Check each statement against the mail thread about failing inw() operations, answering yes if it agrees and no if it does not, and quote the deciding words for each.
1. Memtest 3.0 showed that the memory configuration of the machine is faulty.
2. On the PCI ports, outw works although inw() does not.
3. The same problem had already been seen on an earlier 440bx.

### Selected extract
***

I have been on other things for a while but had a chance to look at this again.
Recap: on the smartcore P3, etherboot 5.0.7 fails because all inw() operations return 0. Two inw()s in a row sometimes return the right value on the second one.
I thought this might be a memory config problem so I brought down memtest 3.0, and am now running it. Unfortunately, it runs just fine. Memory configuration, at least judging by the memtest results, is correct on this machine. I'm up to test 4, running for 7 minutes now, and usually memory problems if they existed would have shown up by now.
So, back to the original issue: inw operations acting wrong. The first inw() always reads 0, the seconds reads what looks like the right value. Anybody have an idea on what kind of north/south configuration problems could make this happen?
ron
On Mon, 2002-09-23 at 12:34, Ronald G Minnich wrote:
So, back to the original issue: inw operations acting wrong. The first inw() always reads 0, the seconds reads what looks like the right value. Anybody have an idea on what kind of north/south configuration problems could make this happen?
ron
Slow (bad) hardware? I've seen that happen on a PCI device at 80 deg. C, and I've seen it happen on a device which could only speced up to 28MHz at 3.3V.
On 23 Sep 2002, Christopher Stutts wrote:
On Mon, 2002-09-23 at 12:34, Ronald G Minnich wrote:
So, back to the original issue: inw operations acting wrong. The first inw() always reads 0, the seconds reads what looks like the right value. Anybody have an idea on what kind of north/south configuration problems could make this happen?
ron
Slow (bad) hardware? I've seen that happen on a PCI device at 80 deg. C, and I've seen it happen on a device which could only speced up to 28MHz at 3.3V.
maybe. But, here is the thing: serial I/O has been working on memtest for 3.5 hours. The ethernet hardware drives packets out just fine -- I receive them and respond to them. outb/w/l works. inw() does not.
This is really weird.
ron
So, back to the original issue: inw operations acting wrong. The first inw() always reads 0, the seconds reads what looks like the
right value.
Anybody have an idea on what kind of north/south
configuration problems
could make this happen?
is this all ports, just bridge registers, or external I/O (ISA or PCI)? I agree that it sounds like a timing problem, but it depends on which I/O ports.
-Steve
On Mon, 23 Sep 2002, Steve M. Gehlbach wrote:
is this all ports, just bridge registers, or external I/O (ISA or PCI)? I agree that it sounds like a timing problem, but it depends on which I/O ports.
it is PCI ports. I don't seem to be able to inw() from any PCI ports but outw is fine.
I'm going to check the northbridge manual for hints. This is the first 440bx we have seen this problem on.
ron
Hello again from Gregg C Levine "northbridge manual"? You've lost me there, Ron. Please explain. I know, (I think), which part of the PCI layout, is which, but that reference eludes me. ------------------- Gregg C Levine hansolofalcon@worldnet.att.net ------------------------------------------------------------ "The Force will be with you...Always." Obi-Wan Kenobi "Use the Force, Luke." Obi-Wan Kenobi (This company dedicates this E-Mail to General Obi-Wan Kenobi ) (This company dedicates this E-Mail to Master Yoda )

***

### Dataset excerpts
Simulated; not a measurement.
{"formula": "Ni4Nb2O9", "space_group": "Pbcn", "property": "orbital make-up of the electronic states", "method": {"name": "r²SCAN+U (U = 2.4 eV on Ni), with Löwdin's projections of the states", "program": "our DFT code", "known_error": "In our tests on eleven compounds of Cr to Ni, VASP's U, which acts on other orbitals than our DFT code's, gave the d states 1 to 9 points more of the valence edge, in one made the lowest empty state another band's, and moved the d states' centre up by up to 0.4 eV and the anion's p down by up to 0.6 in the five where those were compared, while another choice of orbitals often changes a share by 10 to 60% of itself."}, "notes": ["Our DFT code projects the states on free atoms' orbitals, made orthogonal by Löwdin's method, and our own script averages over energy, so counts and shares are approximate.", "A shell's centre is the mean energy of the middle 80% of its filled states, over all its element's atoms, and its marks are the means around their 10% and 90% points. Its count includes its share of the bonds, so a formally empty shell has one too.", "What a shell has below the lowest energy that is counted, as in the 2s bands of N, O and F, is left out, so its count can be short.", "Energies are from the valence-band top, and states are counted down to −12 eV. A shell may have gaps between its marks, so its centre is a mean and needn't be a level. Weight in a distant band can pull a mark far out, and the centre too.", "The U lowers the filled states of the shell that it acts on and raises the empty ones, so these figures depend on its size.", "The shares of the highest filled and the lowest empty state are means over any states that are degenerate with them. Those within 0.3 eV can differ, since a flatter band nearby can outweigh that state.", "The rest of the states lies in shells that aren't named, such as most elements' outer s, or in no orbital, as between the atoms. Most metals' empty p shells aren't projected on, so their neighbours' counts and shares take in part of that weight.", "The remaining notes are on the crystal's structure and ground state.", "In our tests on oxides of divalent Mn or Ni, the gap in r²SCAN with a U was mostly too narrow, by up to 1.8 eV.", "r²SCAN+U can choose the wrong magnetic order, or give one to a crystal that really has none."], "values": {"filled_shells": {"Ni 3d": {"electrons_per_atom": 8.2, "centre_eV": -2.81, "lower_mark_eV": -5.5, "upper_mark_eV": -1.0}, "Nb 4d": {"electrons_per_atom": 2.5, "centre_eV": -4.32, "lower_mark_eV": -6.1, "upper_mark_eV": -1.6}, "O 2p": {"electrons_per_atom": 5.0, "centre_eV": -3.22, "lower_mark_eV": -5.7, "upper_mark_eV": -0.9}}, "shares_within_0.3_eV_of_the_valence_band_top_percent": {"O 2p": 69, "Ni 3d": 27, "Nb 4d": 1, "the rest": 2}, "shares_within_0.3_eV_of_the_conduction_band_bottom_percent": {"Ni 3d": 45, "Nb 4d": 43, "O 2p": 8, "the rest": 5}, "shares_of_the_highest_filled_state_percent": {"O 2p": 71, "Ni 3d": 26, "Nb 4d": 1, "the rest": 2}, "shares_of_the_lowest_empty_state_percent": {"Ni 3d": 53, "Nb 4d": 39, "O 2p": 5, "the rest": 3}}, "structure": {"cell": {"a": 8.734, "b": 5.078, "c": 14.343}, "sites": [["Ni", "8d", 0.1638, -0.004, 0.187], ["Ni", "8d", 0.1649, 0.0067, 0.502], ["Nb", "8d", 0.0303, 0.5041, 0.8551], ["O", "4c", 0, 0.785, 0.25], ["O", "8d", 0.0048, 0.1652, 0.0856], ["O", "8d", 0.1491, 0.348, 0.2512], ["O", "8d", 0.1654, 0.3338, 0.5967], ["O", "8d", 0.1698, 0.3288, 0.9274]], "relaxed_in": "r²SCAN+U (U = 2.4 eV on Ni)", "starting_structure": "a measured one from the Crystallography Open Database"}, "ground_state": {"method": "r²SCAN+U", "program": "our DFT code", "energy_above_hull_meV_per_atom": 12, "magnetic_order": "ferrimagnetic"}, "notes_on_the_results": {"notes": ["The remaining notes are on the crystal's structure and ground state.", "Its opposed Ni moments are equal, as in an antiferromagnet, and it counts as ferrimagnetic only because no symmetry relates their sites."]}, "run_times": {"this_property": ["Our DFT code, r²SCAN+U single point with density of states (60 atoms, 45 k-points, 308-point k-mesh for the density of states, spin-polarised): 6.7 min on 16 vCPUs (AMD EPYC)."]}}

***

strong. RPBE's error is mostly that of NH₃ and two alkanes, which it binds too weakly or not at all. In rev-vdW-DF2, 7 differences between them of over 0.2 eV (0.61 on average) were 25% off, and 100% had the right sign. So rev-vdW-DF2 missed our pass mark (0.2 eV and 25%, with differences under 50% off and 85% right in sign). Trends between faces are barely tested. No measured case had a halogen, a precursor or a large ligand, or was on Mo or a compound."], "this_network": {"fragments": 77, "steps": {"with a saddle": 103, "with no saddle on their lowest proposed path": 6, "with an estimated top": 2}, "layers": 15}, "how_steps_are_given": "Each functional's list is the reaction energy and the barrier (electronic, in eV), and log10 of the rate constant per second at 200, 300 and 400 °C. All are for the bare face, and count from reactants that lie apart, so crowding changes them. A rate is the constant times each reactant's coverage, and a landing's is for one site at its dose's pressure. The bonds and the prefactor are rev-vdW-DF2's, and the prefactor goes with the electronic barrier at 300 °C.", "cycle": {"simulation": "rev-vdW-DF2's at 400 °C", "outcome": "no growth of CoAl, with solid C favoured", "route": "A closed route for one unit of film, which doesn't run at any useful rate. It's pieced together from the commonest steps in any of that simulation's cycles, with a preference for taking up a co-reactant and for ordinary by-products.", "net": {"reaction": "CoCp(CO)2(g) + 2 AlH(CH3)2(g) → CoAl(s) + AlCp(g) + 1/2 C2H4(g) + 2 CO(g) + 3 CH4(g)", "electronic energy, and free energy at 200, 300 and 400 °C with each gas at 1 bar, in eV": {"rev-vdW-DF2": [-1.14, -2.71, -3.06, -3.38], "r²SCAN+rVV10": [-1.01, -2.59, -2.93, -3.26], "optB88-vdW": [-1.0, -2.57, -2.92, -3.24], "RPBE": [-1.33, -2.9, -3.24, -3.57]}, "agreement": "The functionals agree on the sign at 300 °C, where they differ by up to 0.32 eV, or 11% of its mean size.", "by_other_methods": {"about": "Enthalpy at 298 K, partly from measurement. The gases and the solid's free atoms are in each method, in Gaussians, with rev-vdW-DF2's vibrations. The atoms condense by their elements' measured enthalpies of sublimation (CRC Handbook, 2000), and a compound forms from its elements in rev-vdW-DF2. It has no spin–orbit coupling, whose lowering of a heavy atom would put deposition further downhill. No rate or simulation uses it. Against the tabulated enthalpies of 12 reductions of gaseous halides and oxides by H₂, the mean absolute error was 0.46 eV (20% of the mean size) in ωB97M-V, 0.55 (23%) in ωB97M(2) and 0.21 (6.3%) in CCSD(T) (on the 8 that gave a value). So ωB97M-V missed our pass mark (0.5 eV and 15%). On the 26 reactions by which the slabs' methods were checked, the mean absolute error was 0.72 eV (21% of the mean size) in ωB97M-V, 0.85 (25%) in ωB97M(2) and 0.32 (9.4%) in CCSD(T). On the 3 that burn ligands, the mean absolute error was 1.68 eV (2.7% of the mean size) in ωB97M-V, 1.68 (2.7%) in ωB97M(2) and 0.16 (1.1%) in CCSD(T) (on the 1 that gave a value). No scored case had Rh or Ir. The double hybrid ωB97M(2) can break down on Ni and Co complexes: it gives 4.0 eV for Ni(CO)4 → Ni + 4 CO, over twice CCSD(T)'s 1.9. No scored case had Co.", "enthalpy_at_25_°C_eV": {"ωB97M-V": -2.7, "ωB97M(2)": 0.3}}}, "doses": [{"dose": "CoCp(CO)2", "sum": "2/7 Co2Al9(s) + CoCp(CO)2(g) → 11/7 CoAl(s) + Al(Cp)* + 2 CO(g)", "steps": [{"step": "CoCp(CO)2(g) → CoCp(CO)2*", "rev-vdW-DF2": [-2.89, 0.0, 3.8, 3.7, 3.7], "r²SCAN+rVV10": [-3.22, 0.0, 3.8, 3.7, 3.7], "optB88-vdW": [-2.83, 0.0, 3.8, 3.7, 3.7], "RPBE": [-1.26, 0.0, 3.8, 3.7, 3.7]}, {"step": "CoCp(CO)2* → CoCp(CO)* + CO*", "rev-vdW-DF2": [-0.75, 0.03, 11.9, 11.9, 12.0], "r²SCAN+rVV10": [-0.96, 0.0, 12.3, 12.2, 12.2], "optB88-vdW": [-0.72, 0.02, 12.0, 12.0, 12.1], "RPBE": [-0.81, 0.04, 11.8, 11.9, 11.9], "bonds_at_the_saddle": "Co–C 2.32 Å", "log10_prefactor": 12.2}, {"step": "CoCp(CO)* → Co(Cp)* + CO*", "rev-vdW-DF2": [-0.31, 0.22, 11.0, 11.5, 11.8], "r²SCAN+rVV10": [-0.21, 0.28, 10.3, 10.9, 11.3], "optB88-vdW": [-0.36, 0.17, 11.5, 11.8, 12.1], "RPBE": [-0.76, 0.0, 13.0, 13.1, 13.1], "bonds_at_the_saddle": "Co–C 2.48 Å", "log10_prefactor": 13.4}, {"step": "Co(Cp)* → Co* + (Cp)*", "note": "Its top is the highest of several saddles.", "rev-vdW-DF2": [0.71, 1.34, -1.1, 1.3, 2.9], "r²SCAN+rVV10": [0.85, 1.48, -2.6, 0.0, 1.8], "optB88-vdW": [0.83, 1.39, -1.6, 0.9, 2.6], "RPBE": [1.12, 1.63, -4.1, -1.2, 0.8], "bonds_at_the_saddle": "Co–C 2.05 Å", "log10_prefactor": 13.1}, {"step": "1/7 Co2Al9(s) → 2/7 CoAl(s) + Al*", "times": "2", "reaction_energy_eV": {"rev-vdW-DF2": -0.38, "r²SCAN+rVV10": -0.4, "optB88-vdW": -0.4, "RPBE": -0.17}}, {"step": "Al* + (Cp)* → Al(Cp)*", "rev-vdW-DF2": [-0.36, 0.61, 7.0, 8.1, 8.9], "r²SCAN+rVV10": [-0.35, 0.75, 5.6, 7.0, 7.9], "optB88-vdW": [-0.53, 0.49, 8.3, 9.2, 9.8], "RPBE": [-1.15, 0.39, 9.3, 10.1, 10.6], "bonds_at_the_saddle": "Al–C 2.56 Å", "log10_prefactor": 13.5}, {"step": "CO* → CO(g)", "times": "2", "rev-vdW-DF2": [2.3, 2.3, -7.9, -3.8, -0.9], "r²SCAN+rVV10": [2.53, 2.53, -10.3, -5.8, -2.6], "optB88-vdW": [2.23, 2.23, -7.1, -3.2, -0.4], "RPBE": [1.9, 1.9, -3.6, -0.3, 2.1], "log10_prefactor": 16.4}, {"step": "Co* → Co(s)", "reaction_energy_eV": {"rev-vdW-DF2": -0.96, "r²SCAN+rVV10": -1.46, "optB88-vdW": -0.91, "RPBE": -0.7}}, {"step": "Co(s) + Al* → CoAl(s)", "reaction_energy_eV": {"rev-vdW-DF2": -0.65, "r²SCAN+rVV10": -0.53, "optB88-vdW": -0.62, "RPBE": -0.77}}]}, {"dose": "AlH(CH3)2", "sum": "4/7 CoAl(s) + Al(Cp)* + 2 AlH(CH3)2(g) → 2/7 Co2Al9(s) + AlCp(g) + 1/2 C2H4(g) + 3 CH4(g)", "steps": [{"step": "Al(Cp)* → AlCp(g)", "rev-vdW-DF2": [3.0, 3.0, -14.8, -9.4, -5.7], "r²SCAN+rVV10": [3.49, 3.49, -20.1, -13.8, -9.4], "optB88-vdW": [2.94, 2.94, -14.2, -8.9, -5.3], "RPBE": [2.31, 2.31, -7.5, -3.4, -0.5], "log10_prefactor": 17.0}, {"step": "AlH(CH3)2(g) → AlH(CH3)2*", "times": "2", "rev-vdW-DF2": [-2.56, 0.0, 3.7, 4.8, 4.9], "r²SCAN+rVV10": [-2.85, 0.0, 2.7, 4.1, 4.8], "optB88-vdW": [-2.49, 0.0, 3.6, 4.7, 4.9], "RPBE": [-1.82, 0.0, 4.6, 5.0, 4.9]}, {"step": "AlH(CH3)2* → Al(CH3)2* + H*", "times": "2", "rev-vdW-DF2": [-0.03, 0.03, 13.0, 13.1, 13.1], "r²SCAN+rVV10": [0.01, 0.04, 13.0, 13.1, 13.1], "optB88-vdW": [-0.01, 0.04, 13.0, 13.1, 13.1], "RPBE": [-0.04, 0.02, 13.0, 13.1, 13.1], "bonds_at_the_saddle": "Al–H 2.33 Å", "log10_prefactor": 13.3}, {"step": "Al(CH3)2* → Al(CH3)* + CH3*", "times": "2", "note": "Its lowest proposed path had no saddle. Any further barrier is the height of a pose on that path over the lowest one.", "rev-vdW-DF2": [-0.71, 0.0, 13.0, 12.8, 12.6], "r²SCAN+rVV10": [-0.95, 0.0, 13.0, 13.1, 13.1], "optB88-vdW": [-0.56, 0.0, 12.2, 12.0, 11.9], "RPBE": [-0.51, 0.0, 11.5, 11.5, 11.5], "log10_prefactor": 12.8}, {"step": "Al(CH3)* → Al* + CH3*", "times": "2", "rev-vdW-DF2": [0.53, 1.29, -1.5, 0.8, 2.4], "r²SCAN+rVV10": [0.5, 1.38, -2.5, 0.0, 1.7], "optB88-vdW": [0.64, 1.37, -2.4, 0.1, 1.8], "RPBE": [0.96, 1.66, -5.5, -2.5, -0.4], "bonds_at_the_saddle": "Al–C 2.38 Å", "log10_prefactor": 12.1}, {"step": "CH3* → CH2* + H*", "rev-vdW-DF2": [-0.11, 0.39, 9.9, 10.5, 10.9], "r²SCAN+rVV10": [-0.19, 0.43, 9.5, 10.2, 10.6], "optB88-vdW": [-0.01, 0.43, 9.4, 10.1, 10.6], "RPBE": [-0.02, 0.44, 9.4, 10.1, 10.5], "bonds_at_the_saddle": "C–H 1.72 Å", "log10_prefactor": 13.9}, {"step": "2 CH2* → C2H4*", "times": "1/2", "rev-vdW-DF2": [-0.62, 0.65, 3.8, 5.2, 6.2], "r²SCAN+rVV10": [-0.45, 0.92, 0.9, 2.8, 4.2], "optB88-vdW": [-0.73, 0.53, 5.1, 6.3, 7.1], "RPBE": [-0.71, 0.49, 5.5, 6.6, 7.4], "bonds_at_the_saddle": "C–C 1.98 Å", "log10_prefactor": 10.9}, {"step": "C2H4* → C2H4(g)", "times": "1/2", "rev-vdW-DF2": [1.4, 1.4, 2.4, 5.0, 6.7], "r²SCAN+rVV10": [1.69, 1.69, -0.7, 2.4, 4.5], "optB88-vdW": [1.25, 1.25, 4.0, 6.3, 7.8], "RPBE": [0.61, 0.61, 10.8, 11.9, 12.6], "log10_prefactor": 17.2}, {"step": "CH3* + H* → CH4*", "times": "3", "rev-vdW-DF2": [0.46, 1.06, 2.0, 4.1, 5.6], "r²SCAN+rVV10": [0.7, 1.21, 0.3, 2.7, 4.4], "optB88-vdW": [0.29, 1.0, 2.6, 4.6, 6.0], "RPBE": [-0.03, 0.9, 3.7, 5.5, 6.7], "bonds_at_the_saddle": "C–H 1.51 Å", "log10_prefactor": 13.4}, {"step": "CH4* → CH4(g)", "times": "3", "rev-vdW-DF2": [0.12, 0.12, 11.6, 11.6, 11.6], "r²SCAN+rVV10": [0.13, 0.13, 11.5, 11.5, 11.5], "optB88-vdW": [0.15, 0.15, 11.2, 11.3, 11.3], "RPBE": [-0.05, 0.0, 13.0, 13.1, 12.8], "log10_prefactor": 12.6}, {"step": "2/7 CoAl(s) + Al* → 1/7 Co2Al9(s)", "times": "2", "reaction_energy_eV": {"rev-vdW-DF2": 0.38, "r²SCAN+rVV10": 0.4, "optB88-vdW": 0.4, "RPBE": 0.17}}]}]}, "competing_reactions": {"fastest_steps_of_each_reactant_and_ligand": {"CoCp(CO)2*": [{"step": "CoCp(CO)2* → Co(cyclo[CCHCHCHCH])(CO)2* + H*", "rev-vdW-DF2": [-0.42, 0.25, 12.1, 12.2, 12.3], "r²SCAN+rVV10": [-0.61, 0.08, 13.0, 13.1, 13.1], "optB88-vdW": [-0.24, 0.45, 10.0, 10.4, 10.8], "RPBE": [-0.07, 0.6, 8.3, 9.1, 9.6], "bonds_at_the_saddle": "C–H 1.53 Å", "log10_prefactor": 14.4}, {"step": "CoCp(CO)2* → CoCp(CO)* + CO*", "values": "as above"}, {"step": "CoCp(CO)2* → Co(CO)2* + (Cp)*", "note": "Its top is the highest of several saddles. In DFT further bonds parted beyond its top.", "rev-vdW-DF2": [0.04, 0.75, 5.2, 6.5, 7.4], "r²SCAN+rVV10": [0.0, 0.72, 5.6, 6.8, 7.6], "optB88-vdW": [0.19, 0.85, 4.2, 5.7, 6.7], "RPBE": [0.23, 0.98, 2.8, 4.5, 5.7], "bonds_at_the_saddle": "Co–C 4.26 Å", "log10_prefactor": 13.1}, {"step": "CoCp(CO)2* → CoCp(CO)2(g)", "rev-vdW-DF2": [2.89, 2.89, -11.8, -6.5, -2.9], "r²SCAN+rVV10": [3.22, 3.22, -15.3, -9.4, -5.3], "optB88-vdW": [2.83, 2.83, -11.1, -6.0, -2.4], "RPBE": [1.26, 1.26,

***

### Exercise solution
1. No: "Memory configuration, at least judging by the memtest results, is correct on this machine."
2. Yes: "I don't seem to be able to inw() from any PCI ports but outw is fine."
3. No: "This is the first 440bx we have seen this problem on."